» Activity: Search the entries below for "over". Report each line where it occurs.

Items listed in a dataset
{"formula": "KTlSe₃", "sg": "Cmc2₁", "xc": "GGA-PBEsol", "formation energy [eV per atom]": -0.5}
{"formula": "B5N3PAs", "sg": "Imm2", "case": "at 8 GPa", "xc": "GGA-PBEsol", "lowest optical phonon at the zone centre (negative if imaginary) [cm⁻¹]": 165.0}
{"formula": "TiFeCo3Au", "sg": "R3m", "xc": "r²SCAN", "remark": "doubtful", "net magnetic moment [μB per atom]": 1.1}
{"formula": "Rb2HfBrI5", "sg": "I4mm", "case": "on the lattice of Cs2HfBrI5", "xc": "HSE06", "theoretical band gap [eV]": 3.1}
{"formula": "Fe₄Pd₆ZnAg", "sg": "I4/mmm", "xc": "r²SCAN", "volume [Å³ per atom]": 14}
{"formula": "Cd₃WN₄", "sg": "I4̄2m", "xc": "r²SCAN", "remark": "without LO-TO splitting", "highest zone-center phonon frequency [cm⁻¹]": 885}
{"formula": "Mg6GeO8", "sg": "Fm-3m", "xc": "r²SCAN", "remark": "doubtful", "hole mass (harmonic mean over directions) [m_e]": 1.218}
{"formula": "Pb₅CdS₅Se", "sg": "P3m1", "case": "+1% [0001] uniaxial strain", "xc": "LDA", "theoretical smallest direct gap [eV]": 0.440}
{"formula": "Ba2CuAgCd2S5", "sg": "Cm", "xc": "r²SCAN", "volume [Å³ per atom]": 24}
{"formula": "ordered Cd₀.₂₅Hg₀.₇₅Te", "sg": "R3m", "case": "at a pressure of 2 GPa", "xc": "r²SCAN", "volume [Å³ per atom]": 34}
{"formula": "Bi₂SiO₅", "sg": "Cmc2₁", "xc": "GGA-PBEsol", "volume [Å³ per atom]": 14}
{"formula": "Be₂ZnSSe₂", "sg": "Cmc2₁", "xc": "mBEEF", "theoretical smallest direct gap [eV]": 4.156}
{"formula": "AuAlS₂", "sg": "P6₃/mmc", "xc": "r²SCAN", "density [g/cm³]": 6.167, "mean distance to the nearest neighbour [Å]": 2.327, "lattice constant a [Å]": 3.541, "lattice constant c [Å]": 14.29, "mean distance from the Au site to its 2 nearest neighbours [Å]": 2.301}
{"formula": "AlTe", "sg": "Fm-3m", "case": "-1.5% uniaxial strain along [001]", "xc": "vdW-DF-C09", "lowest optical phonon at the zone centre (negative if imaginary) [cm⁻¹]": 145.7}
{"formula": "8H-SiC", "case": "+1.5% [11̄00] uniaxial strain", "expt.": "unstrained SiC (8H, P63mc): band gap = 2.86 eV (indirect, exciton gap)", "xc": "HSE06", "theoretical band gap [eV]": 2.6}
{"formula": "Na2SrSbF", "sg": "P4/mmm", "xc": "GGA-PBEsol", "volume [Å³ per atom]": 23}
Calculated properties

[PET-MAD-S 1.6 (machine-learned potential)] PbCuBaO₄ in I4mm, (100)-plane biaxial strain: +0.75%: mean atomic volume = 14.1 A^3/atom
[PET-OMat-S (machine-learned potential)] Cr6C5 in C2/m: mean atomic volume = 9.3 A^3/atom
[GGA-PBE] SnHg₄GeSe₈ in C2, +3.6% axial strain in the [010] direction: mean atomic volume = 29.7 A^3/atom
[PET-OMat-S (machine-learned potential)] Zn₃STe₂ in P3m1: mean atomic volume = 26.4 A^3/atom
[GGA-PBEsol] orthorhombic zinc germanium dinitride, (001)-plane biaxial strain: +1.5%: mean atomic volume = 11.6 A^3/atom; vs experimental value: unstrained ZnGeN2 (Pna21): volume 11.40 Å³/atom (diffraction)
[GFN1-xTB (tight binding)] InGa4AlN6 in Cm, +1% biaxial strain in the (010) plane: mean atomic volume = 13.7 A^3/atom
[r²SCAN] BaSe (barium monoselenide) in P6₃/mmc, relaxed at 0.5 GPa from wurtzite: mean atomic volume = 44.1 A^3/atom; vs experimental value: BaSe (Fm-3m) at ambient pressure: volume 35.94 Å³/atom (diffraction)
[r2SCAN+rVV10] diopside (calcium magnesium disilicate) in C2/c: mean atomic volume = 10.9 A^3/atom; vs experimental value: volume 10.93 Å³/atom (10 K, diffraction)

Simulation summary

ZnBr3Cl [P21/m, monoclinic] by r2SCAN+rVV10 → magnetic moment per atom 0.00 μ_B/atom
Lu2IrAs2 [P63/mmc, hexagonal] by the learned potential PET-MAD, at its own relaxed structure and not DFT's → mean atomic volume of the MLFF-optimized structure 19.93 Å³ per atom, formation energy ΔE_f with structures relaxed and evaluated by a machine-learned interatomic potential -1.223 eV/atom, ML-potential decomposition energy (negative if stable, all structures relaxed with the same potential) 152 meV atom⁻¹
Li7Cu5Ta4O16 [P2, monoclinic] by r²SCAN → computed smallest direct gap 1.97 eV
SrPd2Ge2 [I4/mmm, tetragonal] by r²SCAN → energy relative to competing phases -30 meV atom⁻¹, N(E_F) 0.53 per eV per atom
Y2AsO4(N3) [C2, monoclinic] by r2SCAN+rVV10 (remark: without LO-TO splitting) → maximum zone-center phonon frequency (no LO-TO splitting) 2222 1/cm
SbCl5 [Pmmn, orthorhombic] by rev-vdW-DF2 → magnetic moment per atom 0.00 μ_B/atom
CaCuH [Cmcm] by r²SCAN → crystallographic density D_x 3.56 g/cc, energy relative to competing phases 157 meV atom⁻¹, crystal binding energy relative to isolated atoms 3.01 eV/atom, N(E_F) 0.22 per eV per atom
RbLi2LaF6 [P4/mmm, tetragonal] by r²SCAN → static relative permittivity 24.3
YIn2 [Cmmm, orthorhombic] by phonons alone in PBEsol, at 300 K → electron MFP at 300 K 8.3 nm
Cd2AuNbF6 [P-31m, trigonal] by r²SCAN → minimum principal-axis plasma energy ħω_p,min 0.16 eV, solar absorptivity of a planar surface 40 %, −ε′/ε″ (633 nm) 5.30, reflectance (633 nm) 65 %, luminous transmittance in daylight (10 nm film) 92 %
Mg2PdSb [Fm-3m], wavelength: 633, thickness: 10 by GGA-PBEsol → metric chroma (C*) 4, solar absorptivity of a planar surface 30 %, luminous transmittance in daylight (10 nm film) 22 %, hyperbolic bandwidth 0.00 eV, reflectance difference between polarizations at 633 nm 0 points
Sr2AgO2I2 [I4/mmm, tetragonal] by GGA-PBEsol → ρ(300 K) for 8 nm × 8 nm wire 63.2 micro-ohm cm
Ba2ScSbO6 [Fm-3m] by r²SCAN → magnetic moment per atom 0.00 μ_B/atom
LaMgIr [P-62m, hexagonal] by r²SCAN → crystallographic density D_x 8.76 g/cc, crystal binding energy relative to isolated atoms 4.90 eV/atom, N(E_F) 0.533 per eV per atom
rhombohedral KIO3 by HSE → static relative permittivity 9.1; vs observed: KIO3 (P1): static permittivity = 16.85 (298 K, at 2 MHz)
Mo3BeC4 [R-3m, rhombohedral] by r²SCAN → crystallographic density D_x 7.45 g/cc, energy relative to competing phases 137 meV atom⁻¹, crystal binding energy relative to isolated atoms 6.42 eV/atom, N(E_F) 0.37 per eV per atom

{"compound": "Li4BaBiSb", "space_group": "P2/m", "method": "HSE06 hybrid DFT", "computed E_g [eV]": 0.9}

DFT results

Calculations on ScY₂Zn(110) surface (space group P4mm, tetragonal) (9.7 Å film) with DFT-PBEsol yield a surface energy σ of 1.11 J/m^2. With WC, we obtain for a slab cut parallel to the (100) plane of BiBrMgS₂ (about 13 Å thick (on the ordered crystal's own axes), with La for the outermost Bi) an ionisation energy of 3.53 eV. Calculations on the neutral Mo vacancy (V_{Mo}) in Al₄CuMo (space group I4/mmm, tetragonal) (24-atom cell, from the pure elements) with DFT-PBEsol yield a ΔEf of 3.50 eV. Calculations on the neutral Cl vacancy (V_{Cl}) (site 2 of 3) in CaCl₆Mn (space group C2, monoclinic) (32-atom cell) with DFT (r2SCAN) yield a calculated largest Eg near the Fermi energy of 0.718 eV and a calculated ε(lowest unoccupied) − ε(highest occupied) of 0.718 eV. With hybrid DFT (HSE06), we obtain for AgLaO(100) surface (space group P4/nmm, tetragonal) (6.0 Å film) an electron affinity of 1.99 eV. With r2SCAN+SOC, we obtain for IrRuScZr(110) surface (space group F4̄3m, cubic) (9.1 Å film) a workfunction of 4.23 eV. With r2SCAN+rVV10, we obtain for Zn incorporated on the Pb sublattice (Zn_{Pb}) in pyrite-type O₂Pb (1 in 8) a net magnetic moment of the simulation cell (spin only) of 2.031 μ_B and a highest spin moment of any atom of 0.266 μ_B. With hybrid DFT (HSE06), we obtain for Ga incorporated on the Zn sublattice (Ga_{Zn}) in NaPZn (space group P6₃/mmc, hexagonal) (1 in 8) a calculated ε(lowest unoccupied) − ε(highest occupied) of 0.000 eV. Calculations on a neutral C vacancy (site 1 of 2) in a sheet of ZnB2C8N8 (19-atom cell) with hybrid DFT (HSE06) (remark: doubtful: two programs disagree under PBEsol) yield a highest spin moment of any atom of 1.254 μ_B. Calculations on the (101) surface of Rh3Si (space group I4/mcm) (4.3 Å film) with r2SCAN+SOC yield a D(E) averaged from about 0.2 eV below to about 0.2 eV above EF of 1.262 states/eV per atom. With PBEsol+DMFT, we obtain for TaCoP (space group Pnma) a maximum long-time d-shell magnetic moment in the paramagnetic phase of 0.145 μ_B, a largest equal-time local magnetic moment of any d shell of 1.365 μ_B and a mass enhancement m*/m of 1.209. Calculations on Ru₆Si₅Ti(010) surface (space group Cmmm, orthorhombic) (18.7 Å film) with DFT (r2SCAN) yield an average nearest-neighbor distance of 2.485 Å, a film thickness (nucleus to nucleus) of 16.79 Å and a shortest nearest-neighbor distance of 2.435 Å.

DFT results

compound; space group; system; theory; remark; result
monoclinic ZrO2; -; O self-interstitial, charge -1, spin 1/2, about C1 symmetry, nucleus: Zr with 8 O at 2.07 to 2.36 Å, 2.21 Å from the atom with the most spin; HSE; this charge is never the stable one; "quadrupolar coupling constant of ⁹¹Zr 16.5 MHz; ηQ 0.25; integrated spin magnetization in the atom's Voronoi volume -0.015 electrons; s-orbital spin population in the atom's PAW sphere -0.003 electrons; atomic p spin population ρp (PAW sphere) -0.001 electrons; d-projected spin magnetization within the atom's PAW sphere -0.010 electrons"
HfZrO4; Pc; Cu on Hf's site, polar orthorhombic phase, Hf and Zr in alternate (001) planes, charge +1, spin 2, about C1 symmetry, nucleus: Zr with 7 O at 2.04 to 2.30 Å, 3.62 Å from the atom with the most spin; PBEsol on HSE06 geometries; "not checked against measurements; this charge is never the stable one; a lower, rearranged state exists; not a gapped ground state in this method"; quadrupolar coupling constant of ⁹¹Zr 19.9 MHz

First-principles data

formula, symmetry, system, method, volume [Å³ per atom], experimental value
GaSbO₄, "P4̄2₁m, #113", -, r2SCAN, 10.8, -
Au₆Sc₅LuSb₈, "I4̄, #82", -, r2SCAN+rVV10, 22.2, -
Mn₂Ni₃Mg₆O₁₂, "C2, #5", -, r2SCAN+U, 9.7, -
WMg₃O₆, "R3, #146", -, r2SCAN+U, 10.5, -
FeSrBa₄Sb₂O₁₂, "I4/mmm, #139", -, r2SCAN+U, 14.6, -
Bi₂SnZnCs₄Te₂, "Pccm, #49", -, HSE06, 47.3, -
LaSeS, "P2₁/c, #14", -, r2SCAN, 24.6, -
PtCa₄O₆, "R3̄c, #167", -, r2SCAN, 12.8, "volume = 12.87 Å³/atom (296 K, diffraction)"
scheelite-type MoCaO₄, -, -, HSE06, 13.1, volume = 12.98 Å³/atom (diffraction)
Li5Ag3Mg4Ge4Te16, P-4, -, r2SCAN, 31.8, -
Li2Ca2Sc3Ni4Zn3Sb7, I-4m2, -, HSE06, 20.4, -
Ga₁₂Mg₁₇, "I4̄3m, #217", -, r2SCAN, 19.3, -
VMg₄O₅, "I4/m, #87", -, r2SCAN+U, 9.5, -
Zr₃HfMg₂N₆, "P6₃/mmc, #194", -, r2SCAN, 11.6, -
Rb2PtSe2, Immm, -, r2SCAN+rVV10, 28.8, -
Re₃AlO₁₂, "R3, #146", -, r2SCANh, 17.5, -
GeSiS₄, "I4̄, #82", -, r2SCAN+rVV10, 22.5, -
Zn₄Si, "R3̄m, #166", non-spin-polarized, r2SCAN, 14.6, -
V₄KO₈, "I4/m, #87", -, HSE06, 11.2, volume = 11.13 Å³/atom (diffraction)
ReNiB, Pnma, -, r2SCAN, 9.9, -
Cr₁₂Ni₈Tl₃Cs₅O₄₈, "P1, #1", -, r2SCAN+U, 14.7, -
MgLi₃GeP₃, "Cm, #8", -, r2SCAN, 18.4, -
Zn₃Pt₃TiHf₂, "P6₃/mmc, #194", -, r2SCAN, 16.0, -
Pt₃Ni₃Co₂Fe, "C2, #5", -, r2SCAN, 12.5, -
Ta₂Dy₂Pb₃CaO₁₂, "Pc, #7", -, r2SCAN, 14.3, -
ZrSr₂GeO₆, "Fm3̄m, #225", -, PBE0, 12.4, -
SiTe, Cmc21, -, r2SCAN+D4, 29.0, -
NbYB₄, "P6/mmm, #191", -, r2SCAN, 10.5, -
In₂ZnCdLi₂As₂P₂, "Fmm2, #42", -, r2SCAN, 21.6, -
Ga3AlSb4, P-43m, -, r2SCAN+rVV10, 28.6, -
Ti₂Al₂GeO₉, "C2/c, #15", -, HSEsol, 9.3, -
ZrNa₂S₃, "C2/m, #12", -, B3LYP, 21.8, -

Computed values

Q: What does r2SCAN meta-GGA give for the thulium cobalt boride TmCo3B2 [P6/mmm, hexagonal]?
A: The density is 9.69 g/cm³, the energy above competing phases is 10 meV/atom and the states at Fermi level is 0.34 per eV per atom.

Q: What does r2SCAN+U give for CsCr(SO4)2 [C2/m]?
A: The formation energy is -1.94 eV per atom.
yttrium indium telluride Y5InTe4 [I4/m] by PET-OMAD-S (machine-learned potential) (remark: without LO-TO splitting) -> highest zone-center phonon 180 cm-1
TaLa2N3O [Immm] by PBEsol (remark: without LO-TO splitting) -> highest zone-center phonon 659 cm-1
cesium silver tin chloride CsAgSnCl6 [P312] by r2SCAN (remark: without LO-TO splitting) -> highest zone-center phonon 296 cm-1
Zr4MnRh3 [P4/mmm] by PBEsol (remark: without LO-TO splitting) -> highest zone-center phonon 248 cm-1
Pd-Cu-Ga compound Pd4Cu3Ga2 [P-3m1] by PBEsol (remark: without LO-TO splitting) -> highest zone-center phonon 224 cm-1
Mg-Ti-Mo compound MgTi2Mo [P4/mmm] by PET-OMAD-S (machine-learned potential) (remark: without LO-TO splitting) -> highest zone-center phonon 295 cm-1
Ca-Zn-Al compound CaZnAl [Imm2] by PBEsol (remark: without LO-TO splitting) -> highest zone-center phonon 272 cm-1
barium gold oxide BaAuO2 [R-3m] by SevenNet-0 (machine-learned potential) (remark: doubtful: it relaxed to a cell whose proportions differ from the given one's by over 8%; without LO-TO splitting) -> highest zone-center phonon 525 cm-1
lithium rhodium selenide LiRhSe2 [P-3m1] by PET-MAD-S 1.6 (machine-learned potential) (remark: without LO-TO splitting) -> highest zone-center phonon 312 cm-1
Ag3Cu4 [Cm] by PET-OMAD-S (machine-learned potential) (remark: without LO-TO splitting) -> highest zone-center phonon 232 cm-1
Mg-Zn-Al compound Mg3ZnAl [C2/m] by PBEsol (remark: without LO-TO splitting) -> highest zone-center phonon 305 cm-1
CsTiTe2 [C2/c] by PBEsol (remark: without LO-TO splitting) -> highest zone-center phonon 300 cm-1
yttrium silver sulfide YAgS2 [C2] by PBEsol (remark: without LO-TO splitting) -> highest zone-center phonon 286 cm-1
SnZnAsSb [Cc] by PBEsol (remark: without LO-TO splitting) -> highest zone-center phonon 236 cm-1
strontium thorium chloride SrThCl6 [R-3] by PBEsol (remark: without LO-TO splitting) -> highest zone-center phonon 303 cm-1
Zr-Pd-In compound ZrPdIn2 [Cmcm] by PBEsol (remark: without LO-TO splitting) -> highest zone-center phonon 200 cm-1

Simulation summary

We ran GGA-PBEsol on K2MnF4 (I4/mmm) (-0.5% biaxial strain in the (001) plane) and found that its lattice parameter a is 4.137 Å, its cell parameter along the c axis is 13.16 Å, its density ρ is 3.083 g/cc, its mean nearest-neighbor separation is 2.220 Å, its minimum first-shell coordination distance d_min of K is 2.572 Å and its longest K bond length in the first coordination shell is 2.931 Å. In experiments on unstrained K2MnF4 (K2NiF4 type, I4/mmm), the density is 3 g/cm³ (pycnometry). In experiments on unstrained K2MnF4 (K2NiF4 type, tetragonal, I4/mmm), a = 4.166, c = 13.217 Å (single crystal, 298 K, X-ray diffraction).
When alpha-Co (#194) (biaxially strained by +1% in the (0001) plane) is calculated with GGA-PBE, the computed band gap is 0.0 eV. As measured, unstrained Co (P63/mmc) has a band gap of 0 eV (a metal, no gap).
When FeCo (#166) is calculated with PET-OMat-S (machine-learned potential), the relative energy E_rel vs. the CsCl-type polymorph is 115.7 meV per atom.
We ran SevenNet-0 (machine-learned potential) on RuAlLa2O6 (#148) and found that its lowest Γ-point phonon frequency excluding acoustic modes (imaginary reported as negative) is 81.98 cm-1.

» Solution to the exercise:
{"formula": "Mg6GeO8", "sg": "Fm-3m", "xc": "r²SCAN", "remark": "doubtful", "hole mass (harmonic mean over directions) [m_e]": 1.218}
barium gold oxide BaAuO2 [R-3m] by SevenNet-0 (machine-learned potential) (remark: doubtful: it relaxed to a cell whose proportions differ from the given one's by over 8%; without LO-TO splitting) -> highest zone-center phonon 525 cm-1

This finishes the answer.